Verification, and what changed
The runbook is short on purpose. After any change: docker compose ps, tail both containers' logs, curl -I HTTP and expect a 301, curl -I HTTPS /healthz and expect 401 with no key, then curl /score with the key and a real body and expect a 200 with valid JSON. We also confirm the dedicated access log is receiving lines and fail2ban-client status shows the detector jail active.
Side by side, before and after look like this:
| Area | Before | After |
|---|---|---|
| Public surface | App port exposed | Nginx on 80/443 only |
| TLS | Not standardized | HTTPS default on detector.cereby.ai |
| Overload behavior | Best-effort | 429 at the edge, 503 when inference slots are full |
| 401 / abuse | Rate limits only | Dedicated log plus fail2ban ban after repeated 401s |
| Boot | Manual / ad hoc | systemd plus Compose |
| Post-deploy proof | Tribal knowledge | Copy-paste curl checks in a runbook |
What this taught us
Healthchecks have to match the auth reality of the routes they call. If production needs a key, the probe needs the same key. Otherwise you will spend an afternoon chasing a healthy container that Docker insists is sick.

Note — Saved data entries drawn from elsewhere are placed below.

DFT results

With r2SCAN+SOC, we obtain for Ca2Ag (space group I4/mcm, #140) a DOS within ~0.2 eV of E_F of 0.720 states/eV per atom.

Calculations on HfTiNbPd (space group P4mm, #99) with HSE yield a DOS within ~0.2 eV of E_F of 0.665 states/eV per atom and an avg. Fermi velocity v_F of 5.192 10⁵ m/s.

With vdW-DF3-opt2, we obtain for YAgAl(10-10) surface (space group P-62m, #189) (thickness t = 6.2 Å) (remark: doubtful) a DOS within ~0.2 eV of E_F of 0.880 states/eV per atom.

Calculations on a film with its surfaces parallel to the (100) planes of IrCuZnGa (~10 Å thick, outermost Cu replaced by Ag) with HSE (remark: doubtful) yield a DOS within ~0.2 eV of E_F of 0.257 states/eV per atom.

Calculations on BaSr2Ca3(110) surface (space group P4/mmm, #123) (thickness t = 6.5 Å) with r2SCAN+SOC yield a DOS within ~0.2 eV of E_F of 1.475 states/eV per atom.

With r2SCAN+SOC, we obtain for TiRuRhIn(110) surface (space group F-43m, #216) (thickness t = 4.4 Å) a DOS within ~0.2 eV of E_F of 0.681 states/eV per atom.

With r2SCAN+rVV10, we obtain for ordered Hf0.8Zr0.2Co(101) surface (space group P4/mmm, #123) (thickness t = 9.2 Å) a DOS within ~0.2 eV of E_F of 0.520 states/eV per atom, a spin polarization ratio near the Fermi energy of 30.84 % and a max. atomic spin moment m_s of 1.449 μ_B.

Calculations on HfZrTi2N4(110) surface (space group P4mm, #99) (thickness t = 11.0 Å) with LDA yield a DOS within ~0.2 eV of E_F of 0.380 states/eV per atom.

Calculations on TiPdZnAl(110) surface (space group F-43m, #216) (thickness t = 10.9 Å) with MS-PBEl yield a DOS within ~0.2 eV of E_F of 0.367 states/eV per atom.

With rev-vdW-DF2, we obtain for Mg3PdGa2Al3 (space group P-62m, #189) a DOS within ~0.2 eV of E_F of 0.350 states/eV per atom.

With r²SCAN, we obtain for Y3PS2 (space group P-3m1, #164) a DOS within ~0.2 eV of E_F of 0.358 states/eV per atom.

Calculations on the (100) surface of AuAg4In (space group Cmmm) (6.1 Å film) with r²SCAN (remark: doubtful) yield a DOS within ~0.2 eV of E_F of 0.289 states/eV per atom.

Calculations on the (101) surface of Ti4RhPd (space group P4/mmm) (11.6 Å film) with HSE12s yield a DOS within ~0.2 eV of E_F of 0.561 states/eV per atom.

Calculations on PdNiSn2(10-10) surface (space group P-3m1, #164) (thickness t = 13.9 Å) with GGA-PBEsol yield a DOS within ~0.2 eV of E_F of 0.521 states/eV per atom.

Calculations on LaRuNiAs2(100) surface (space group P4/nmm, #129) (thickness t = 6.4 Å) with r²SCAN yield a DOS within ~0.2 eV of E_F of 0.692 states/eV per atom.

Calculations on Ti2Rh3Cu(10-10) surface (space group P-3m1, #164) (thickness t = 11.1 Å) with rev-vdW-DF2 yield a DOS within ~0.2 eV of E_F of 0.646 states/eV per atom.

Calculations on the (110) surface of TiMn2Al (space group Fm-3m) (4.2 Å film) with LDA (remark: doubtful) yield a DOS within ~0.2 eV of E_F of 1.128 states/eV per atom, a spin polarization ratio near the Fermi energy of -49.99 % and a max. atomic spin moment m_s of 3.023 μ_B.

With r2SCAN+rVV10, we obtain for CoNiGe (space group P-62m) a DOS within ~0.2 eV of E_F of 0.882 states/eV per atom.

With GGA-PBEsol, we obtain for La2AgCu (space group Pmc21) a DOS within ~0.2 eV of E_F of 0.793 states/eV per atom.

With r²SCAN, we obtain for Nb2CoNi3(10-10) surface (space group P6_3/mmc, #194) (thickness t = 12.3 Å) a DOS within ~0.2 eV of E_F of 1.017 states/eV per atom, a spin polarization ratio near the Fermi energy of -8.54 % and a max. atomic spin moment m_s of 1.745 μ_B.

With LDA, we obtain for B2 BeCu(110) surface (thickness t = 9.4 Å) a DOS within ~0.2 eV of E_F of 0.265 states/eV per atom.

With r2SCAN+SOC, we obtain for SrPt2Ge(10-10) surface (space group P6_3/mmc, #194) (thickness t = 7.5 Å) (remark: doubtful) a DOS within ~0.2 eV of E_F of 0.517 states/eV per atom.

With GGA-PBEsol, we obtain for La3BiSe2 (space group P-3m1) a DOS within ~0.2 eV of E_F of 0.484 states/eV per atom, a Voigt–Reuss–Hill shear modulus of 33.76 GPa, a VRH-averaged elastic modulus E of 86.84 GPa, a C11 of 111.7 GPa, a C12 of 37.96 GPa and a C13 of 54.69 GPa.

Calculations on Zr2Zn3 (space group Fdd2, #43) with r2SCAN+SOC yield a DOS within ~0.2 eV of E_F of 0.870 states/eV per atom.

With r²SCAN, we obtain for Pt3Ge2Si2(001) surface (space group C2/m, #12) (thickness t = 14.9 Å) a DOS within ~0.2 eV of E_F of 0.365 states/eV per atom.

Calculations on A15 Mo(001) surface (thickness t = 10.6 Å) with HSE yield a DOS within ~0.2 eV of E_F of 0.633 states/eV per atom.

With GGA-PBEsol, we obtain for HfPd2In(110) surface (space group P4/mmm, #123) (thickness t = 7.1 Å) a DOS within ~0.2 eV of E_F of 0.638 states/eV per atom.

With WC, we obtain for Heusler MgNi2In(110) surface (space group Fm-3m, #225) (thickness t = 8.6 Å) a DOS within ~0.2 eV of E_F of 0.508 states/eV per atom.

Calculations on a film with its surfaces parallel to the (0001) planes of Au3Sb2 (slab thickness of about 8 Å) with WC yield a DOS within ~0.2 eV of E_F of 0.450 states/eV per atom.

With GGA-PBEsol, we obtain for HfTiInN(11-20) surface (space group P-3m1, #164) (thickness t = 7.9 Å) (remark: doubtful) a DOS within ~0.2 eV of E_F of 0.591 states/eV per atom.

With r²SCAN, we obtain for LuZn2 (space group Imma, #74) a DOS within ~0.2 eV of E_F of 0.453 states/eV per atom.

With r2SCAN+rVV10, we obtain for ScFe6Ge4(0001) surface (space group R-3m, #166) (thickness t = 13.1 Å) (remark: not the ground state) a DOS within ~0.2 eV of E_F of 0.467 states/eV per atom, a spin polarization ratio near the Fermi energy of -0.55 % and a max. atomic spin moment m_s of 2.908 μ_B.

The boring failures get the runbook entry. Cert ordering, missing compose files, hairpin 502s, broken build contexts. They are most of the actual incident time, and a one-paragraph cause-and-fix beats heroics at 2 a.m.
The rest is what you already know but skip: a reverse proxy pays for itself on day one, logs the host can read are worth the bind mount, rate limits and bans are different tools, and if three curls cannot prove the deploy worked, operators will not trust it.
Follow-up: 2026-04-19 audit
Three weeks in, we ran an independent audit against everything above. Most of it held. Two findings did not, and a few smaller things were worth tightening on the way through.
The biggest one was that the original key-gated path was still running. The pre-migration listener that pre-dated the Compose stack had been added to, not replaced by, the new topology. An older plaintext port was still reachable from the public internet, completely bypassing Nginx, TLS, the rate limits, the body-size cap, and the 401 jail. The app's API key check was the only thing left in front of it. The classic shape of a half-finished migration: v2 shipped, v1 never shut down.
The second one was that nothing was renewing the cert. The Let's Encrypt cert was still valid, but no timer, cron entry, or certbot container existed to renew it. Months from now it would have expired silently, with no alert in front of it.
The smaller findings (access-log scope, unbounded container logs, missing logrotate, SSH posture drift, and a build context that had diverged from the tracked source tree) are covered in the table below.
| Gap | Fix |
|---|---|
| Legacy plaintext listener | Disabled at the init system, port revoked at the firewall, now TCP-refused from the public internet. |
| Cert renewal | A twice-daily systemd timer runs a throwaway certbot/certbot container against the same bind mounts nginx already uses, then reloads nginx in place on success. |
| Access-log asymmetry | Moved the access log declaration up to the server {} level so every request, 443 and 80, hits the same bind-mounted file the jails read. |
| Scanner noise | Added a custom nginx-botsearch jail whose filter matches common attack paths (.git, .env, wp-admin, backup and dump files) against our log format. Ten hits in five minutes earns a 24-hour firewall ban. |
| Unbounded container logs | Per-container size cap in the Docker daemon config. Logs rotate automatically instead of growing without bound. |
| Nginx dedicated log growth | Weekly logrotate with gzip, coordinated with nginx -s reopen and a fail2ban reload in postrotate. |
Stitched together, the post-audit topology looks like this:
The legacy listener stays in the picture on purpose. Drawing it as a dead branch is the honest record of what the audit found, and it makes the next person to read this less likely to recreate the same v1-still-running mistake.